The Porter five forces model can be used to analyze the company’s situation and its ability to survive in the industry.

Consumer Power

Consumer power is high. This implies that consumers in the market have the ability to influence the price of goods and services offered in the industry. The number of firms in the industry gives consumer more bargaining power. Availability of many options also gives consumer more power, as they can easily switch from one brand to another whenever they are dissatisfied with their current supplier (Lynn, 2012). It is imperative for businesses such as Company G to comply with customer demands failure to which they risk losing them to the competition.

Competitive Rivalry

            Competitive rivalry is considerably high in the industry (Thurston, Morris, & Steiman, 2013). Company G faces stiff competition from companies that have been operational in the market for many decades. Equally, its peers are also a challenge to the company G. The company attempts to produce high quality products and services to remain ahead of its competitors. Nevertheless, the competitors are always looking for new ways to improve their edge in the industry. This explains why Company G must revise its strategies from time to time to maintain its competitiveness. Continuous improvement in product quality and design is of the essence.

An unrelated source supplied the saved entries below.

crystal, method, remark, ideal work of separation [J m⁻²]
R3̄m CdCN₂(011̄2)/Cmcm La₃TaO₇(100) stack, ML-r²SCAN+rVV10, this method failed a lab check, 1.0
Fm-3m Al(111) on Pbcn MgNb2O6(100), ML-r²SCAN+rVV10, this method failed a lab check, 1.0
R3̄m Sb₂Te₃(0001)/Pnma NiSi(111) stack, ML-r²SCAN+rVV10, this method failed a lab check, 1.2
Pmc21 AlGaN2(010) [wurtzite (10-10)] on I-42d CuInS2(103), ML-r²SCAN+rVV10, this method failed a lab check, 1.3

Estimates, from a fitted model

ML-estimated volume per atom [Å³]:
V2RuO4F2 [Pnma, #62] is 11.73
H8SeS2Br2N4O2 is 13.39
Cs3Hf2P5Se18 is 30.4
Ba2CuCl2O2 [I4/mmm, #139] is 20.0
Pr3ZrSb5 is 27.2
ScNa4C4O7 is 12.88
V2H9C3Ag0.18N2.82O2F6 is 9.89
Sr1.9Ca0.1MnWO6 [I4/m] is 12.93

Machine-learning estimates for possibly hypothetical materials.

Compound & Symmetry & Theory & Largest longitudinal g [mV m/N] \\
\hline
As$_{3}$MnO$_{7}$ & P$\bar{6}$2m & ML-r2SCAN+U and HSE06 & 129 \\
# A fitted model's guesses for known or invented materials

When H_i in K2PaTe3 in #12 is calculated with an ML model of the study of a defect (r²SCAN, against HSE06's band edges) (remark: further charges may be stable), the defect formation energy for a midgap Fermi level, minimized over the allowed atomic chemical potentials is 1.44 eV.
When InGaSnS4 in P-1 is calculated with ML-r²SCAN+rVV10, the heat of formation is -0.66 eV per atom.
Estimates, from a fitted model

# ML-estimated Debye temperature [kelvin]; ML-estimated hardness [GPa]; ML-estimated thermal conductivity κ [W m⁻¹ K⁻¹]; ML-estimated bulk modulus [GPa]; ML-estimated highest zone-center phonon frequency [cm^-1]
TiOs2 is 360, 10.7, 13.9, 303, 310
ZrTiTa is 180, 2.92, 14.8, 113, 250
Nb0.97Ru1.03 is 310, 3.03, 23.2, 235, 180
Cu0.99Te0.4Bi0.549Zr0.061 is 170, 1.99, 2.23, 55, 200
LaRu3.85Rh0.15Sb12 (Im-3) is 270, 4.89, 2.14, 98, 240
iron monoantimonide is 320, 4.76, 5.6, 84, 250
PtAuTe4 (P2/m) is 190, 1.70, 1.61, 53, 170
Be3Fe2Si6O18 is 690, 12.1, 6.9, 142, 1200
NaCo2Ge9 is 340, 5.6, 10.8, 88, 300
Co2OsSi is 390, 8.9, 37.4, 303, 310
TmTa2Ge2 is 290, 6.0, 11.4, 143, 270
Na6MgO4 is 500, 3.05, 4.30, 59, 480
CaCd4In12 (Im-3) is 170, 1.48, 24.9, 44.9, 150
BMo3 is 550, 16.3, 38.6, 298, 520
Tb0.9Y0.1 (P63/mmc) is 170, 0.60, 7.0, 39.3, 130
BaTl2SnSe2O2 is 160, 1.68, 0.67, 32.2, 550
Output of a DFT surrogate for real and hypothetical materials (not simulated directly):

According to ML-DFT (r2SCAN), Li3Zn2Re4N9 in C2/m has an electronic dielectric constant of 10.8.

According to ML-r2SCANh, Mg3CrN4 in Pmn2_1 has an electronic dielectric constant of 5.22.

At the ML-hybrid DFT (HSE06) level, Gd16InBiO27 in C2/m shows an electronic dielectric constant of 4.01.

At the ML-DFT (r2SCAN) level, Bi12TeO20 in I23 shows an electronic contribution to the dielectric constant from r2SCAN of 5.91.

Estimates, from a fitted model

Table. ML-estimated nanoindentation hardness [GPa].
Gd₂C₃ (gadolinium sesquicarbide) (I4̄3d, No. 220), 8.7
Hf0.47Zr0.53B2, 19.3
CeP₄Co (Pbam, No. 55), 9.0
Mn₂AlSi₂, 7.4
Ti₀.₉₂V₀.₀₈C, 31.4
Sn₇Ni₁₆Mg₆, 4.82
Pb₀.₉₅Fe₀.₀₇Mo₁.₉₃Ti₀.₀₅Ta₀.₀₁O₆, 4.19
Ce0.59La0.41, 0.409
Sc₃Si (Pm3̄m, No. 221), 4.38
Re₂V₅, 6.5
Re₂YC₂, 9.2
Rh₅Ni₃, 1.45
Ce₂Nb₂P₃Au₃O₂₀, 5.7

At the ML-r2SCAN+U level, Cu2GeO4 (space group Pmmm) (remark: without LO-TO splitting) shows a highest Γ-point phonon frequency of 787 cm-1.
At the ML-r²SCAN level, monoclinic Ba4CuAu (space group P2_1/c) (remark: without LO-TO splitting) shows a highest Γ-point phonon frequency of 118 cm-1.
At the ML-r²SCAN level, rhombohedral Ca2Co6Si4Ni6C (space group R-3m) (remark: without LO-TO splitting) shows a highest Γ-point phonon frequency of 652 cm-1.
At the ML-r²SCAN level, orthorhombic Pr2SiS5 (space group Pbam) (remark: without LO-TO splitting) shows a highest Γ-point phonon frequency of 469 cm-1.
At the ML-r²SCAN level, orthorhombic Y4AgGa3 (space group Imm2) (remark: without LO-TO splitting) shows a highest Γ-point phonon frequency of 205 cm-1.
At the ML-r2SCAN+rVV10 level, tetragonal Sr3BeTe4 (space group I-42m) (remark: without LO-TO splitting) shows a highest Γ-point phonon frequency of 384 cm-1.
At the ML-r²SCAN level, IrSn4 (space group P3121) (remark: without LO-TO splitting) shows a highest Γ-point phonon frequency of 189 cm-1.
At the ML-r²SCAN level, trigonal ordered Ba0.5Ca0.5MgGe (space group P-3m1) (remark: without LO-TO splitting) shows a highest Γ-point phonon frequency of 283 cm-1.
Neural-network predictions for possibly hypothetical materials (not calculations):

With ML-r2SCAN+U, we obtain for Ca3Mg2MnFe3P8O31 [P-1, no. 2] an electron density-of-states effective mass of 19 m₀.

Within ML-r2SCAN meta-GGA, KY2OsS6 (P21) is found to have a distance to the next valence band of its spin of 0.025 eV.
Within ML-r2SCAN meta-GGA, Bi12MnTa3O28 (P1) (at 300 K) is found to have a median speed (heat carriers) of 1.82 km/s.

Neural-network predictions for possibly hypothetical materials (not first-principles results)

Ga2Hf2Mn4Zr3 in I4/mmm was studied in ML-r2SCAN, where its bulk modulus B equals 95 GPa.
Within ML-r2SCAN, Rb10Sn20Bi6P9 in P-31m is found to have a predicted band gap of 0.06 eV.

Surrogate-model predictions for real and hypothetical materials (not calculations).

tetragonal CsF5NaNbO in P4/nmm / ML-r²SCAN / density 3.69 g/cm^3
tetragonal B2Fe3Ir3Sb in P4_2/mcm / ML-GGA-PBEsol / density 13.4 g/cm^3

Bargaining Power of Suppliers

            Supplier power is moderate. Company G has established healthy relationships with its current suppliers. This has helped it in negotiating fair deals for materials required to produce its products and services. However, different material requirements place the company at a disadvantage in terms of attracting the right suppliers. It is forced to work with many suppliers, which reduce in power in determining the price of materials. Nevertheless, the company can leverage on the relationships created with current suppliers to improve its ability to handle new suppliers.

Threat on New Entrants

            The threat on new entrants is low. The capital required to establish a firm highly regarded as Company G is considerably high. In the same way, a new entrant may be required to spend a lot in marketing to create awareness on its products. Companies currently operating in the market enjoy high levels of customer loyalty. As such, it may be hard for a new entrant to attract consumers to realize high sales and profits (Lynn, 2012). Companies such as G also take advantage of their economies of scale to keep the costs down, hence their ability to offer products that are priced competitively. Typically, new entrants lack such advantages and hence encounter challenges entering the industry.

Threat of Substitutes

The threat of substitutes is high (Thurston, Morris, & Steiman, 2013). There are companies in the industry and other industries that offer products and services that act as substitutes to those provided by Company G. Individual consumers have the freedom to choose between what is provided by the firm and the substitutes. For instance, they can decide to visit an espresso shop to purchase readymade coffee or tea drink. It is essential for the firm to always give its consumers a reason to consume it product as opposed to substitutes.